_Passage for review_
Elaborating on the negative, he made clear that the decision not to invest in a given field should not necessarily be taken to mean that the relevant activity is illegal or immoral. For example, although this is nowhere specified in the Guidelines, the College chooses not to invest in firms a major portion of whose business involves alcoholic beverages or so-called adult entertainment (pornography). The investment policy is a voluntary statement of values and resource-allocation preferences.

(2) The Guidelines, following the same structure and numbering as the Policy, in essence go on to explain some of the metrics and evaluation procedures. For example, on the positive side, workplace conditions can be measured by a combination of “policies,” “certifications” (OSHA and equivalents), “programs,” and “performance (e.g. statistics on employee injuries and fatalities measured against industry averages, etc.) (pp. 1-2: Point 4). On the negative side, a pattern of discrimination might be measured (p. 4: Point D) by such factors as fines, penalties, and legal settlements, or individual or class-action lawsuits involving the Equal Employment Opportunity Commission.


Echoing Scott’s earlier remark, Warner affirmed, “we don’t divest from countries, we divest from firms.” “In some cases, with human rights violations, the process begins with countries and moves to funds. Closer scrutiny of investments in a particular country could be triggered if the latter had a particularly egregious human rights record might. He cited the examples of South Africa in the past, and countries practicing genocide, such as Sudan, today. Still, the point again was the firms and their practices. Thus, the prevalence of sweatshops in Indonesia might trigger a close review of firms there, but the outcome might be a decision not to invest in Nike and Gap—not a ban on investment in Indonesia.

Ken Rosenthal briefly explained proxy voting (Policy, p. 3), which adheres to the same principles as the old, namely supporting propositions that seek to eliminate or reduce "ESG injury," and opposing the reverse. The difference lies in the context: the old policy [III.D] envisioned the trustees as "voting their shares at meetings of stockholders by proxy." The new one explains that, "The College generally invests in funds, rather than individual companies, and usually has no opportunity to exercise the voting rights of shareholders because they are delegated to the manager(s)." The College simply instructs the manager(s) to cast any votes in accordance with its policy.

_Activity_
List every country that the passage on the College's investment policy mentions by name.

_Record excerpts_

Computed values

Within LC-ωPBE-D3(BJ)/SMD//B3LYP-D4 with no outer waters and a literature proton hydration energy, the aqueous half-reaction [MoF5(OH)]⁻ + e⁻ ⇌ [MoF5(OH)]²⁻ (remark: the same calculation in ωB97M-V/SMD missed its lab check; the method's mean absolute error on like measurements is 0.44 V) is found to have a standard reduction potential vs SHE of 0.26 V.
Within r2SCAN+rVV10//rev-vdW-DF2, cyclo[CH2CH2CH2CH2CH2CH2CHCH] adsorbed on Si-terminated IrSi(011) (axes b < a < c) (remark: the same calculation in rev-vdW-DF2 missed its lab check) is found to have an adsorption energy (negative if bound) of -1.71 eV and a formation energy (against CH4(g) and H2(g)) of 6.02 eV.
a single HfSe₂ sheet placed on a single polar sheet of CuInP₂Se₆ (√3×√3 on 1×1 cells, rotated by 30°, the polar layer strained to fit, as the polar layer's dipole switches from away from HfSe2 to toward it) was studied in HSE06-D3(BJ) on r2SCAN+rVV10 geometries (remark: not checked against measurements; probably too large, from the D3 term), where its change in energy equals -2.41 meV/Å².
Within HSE06 on r2SCAN geometries, an In atom (bonded to 5 O; to 6 O without the defect; 2.62 Å from the defect) at interstitial H (charge -1; as a hydroxyl; nearest metals Zn at 2.4 Å, In at 2.5 Å, In at 2.6 Å, In at 2.9 Å and In at 3.1 Å) in amorphous In-Ga-Zn oxide (In:Ga:Zn = 5:1:3) (remark: such values missed their lab check, which had only other elements; a learned potential made the glass; it may ionize in a larger cell; metals trap two of the electrons, and in HSE06 such forms are almost never as stable as charge +1; includes a lasting rearrangement of the glass) is found to have a quadrupole coupling C_Q of ¹¹⁵In of 144 MHz.
Within LDA, rutile TiO2 ((110) film clamped to the lattice of SnO2, space group Ima2) (remark: not checked against measurements) is found to have a strain energy relative to the stress-free cell of 325.3 meV per formula unit, a mean in-plane stress (positive if tensile) of 19.1 GPa, a strain imposed on the film's plane through the basal lattice constant (positive if tensile) of 3.80 % and a strain imposed on the film's plane through lattice constant c (positive if tensile) of 9.34 %.
Within DD-PBE0 on HSE06 geometries, Si on Hf's site in HfO2 (Pca21) (charge -1, spin 1/2, about C1 symmetry, nucleus: O with 1 Si at 1.68 Å and 2 Hf at 2.17 to 2.22 Å, 1.68 Å from the atom with the most spin) (remark: the electron may be partly the host's own; the sign means little, as η is near 1) is found to have a quadrupole coupling eQVzz/h of ¹⁷O of 3.23 MHz.
A Ga atom (neighbours O at 1.83, 1.85, 1.88 and 1.93 Å; nearest metal Zn at 3.10 Å; 2.61 Å from the defect) at interstitial H (charge 0; as H on metal; nearest metals Zn at 1.7 Å, Zn at 1.8 Å, Ga at 2.6 Å, Ga at 3.3 Å and Zn at 3.3 Å) in reduced-density amorphous InGaZnO₄ (ρ = 5.53 g cm⁻³) was studied in LAK on r2SCAN geometries (remark: a learned potential made the glass; the isotropic part lacks core polarization; this form is never the stable one in HSE06), where its isotropic ⁶⁹Ga hyperfine coupling equals -25.9 MHz, its principal ⁶⁹Ga hyperfine value (smallest in size) equals -24.7 MHz, its principal ⁶⁹Ga hyperfine value (middle in size) equals -25.9 MHz and its principal ⁶⁹Ga hyperfine value (largest in size) equals -27.0 MHz.
A surface Co atom (bonded to 6 Si, and to Cl and Ta of the adsorbate; 0.5 Å below the adsorbate-free surface's top heavy atom) beside reacted TaCl5 (split into Cl3Ta (on Co and Si), Cl (on Si) and Cl (on Co and Si)) on bare CoSi2(111), ending in a Si-Co-Si trilayer (coverage 0.91 per nm²) was studied in RPBE ΔSCF on r2SCAN+rVV10 geometries (remark: its lab check passed, but had no case like this; other products may be lower), where its core-level Co 2p3/2 binding-energy shift (relative to the substrate's own line) equals -0.29 eV.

_Exercise answer_
South Africa, Sudan, Indonesia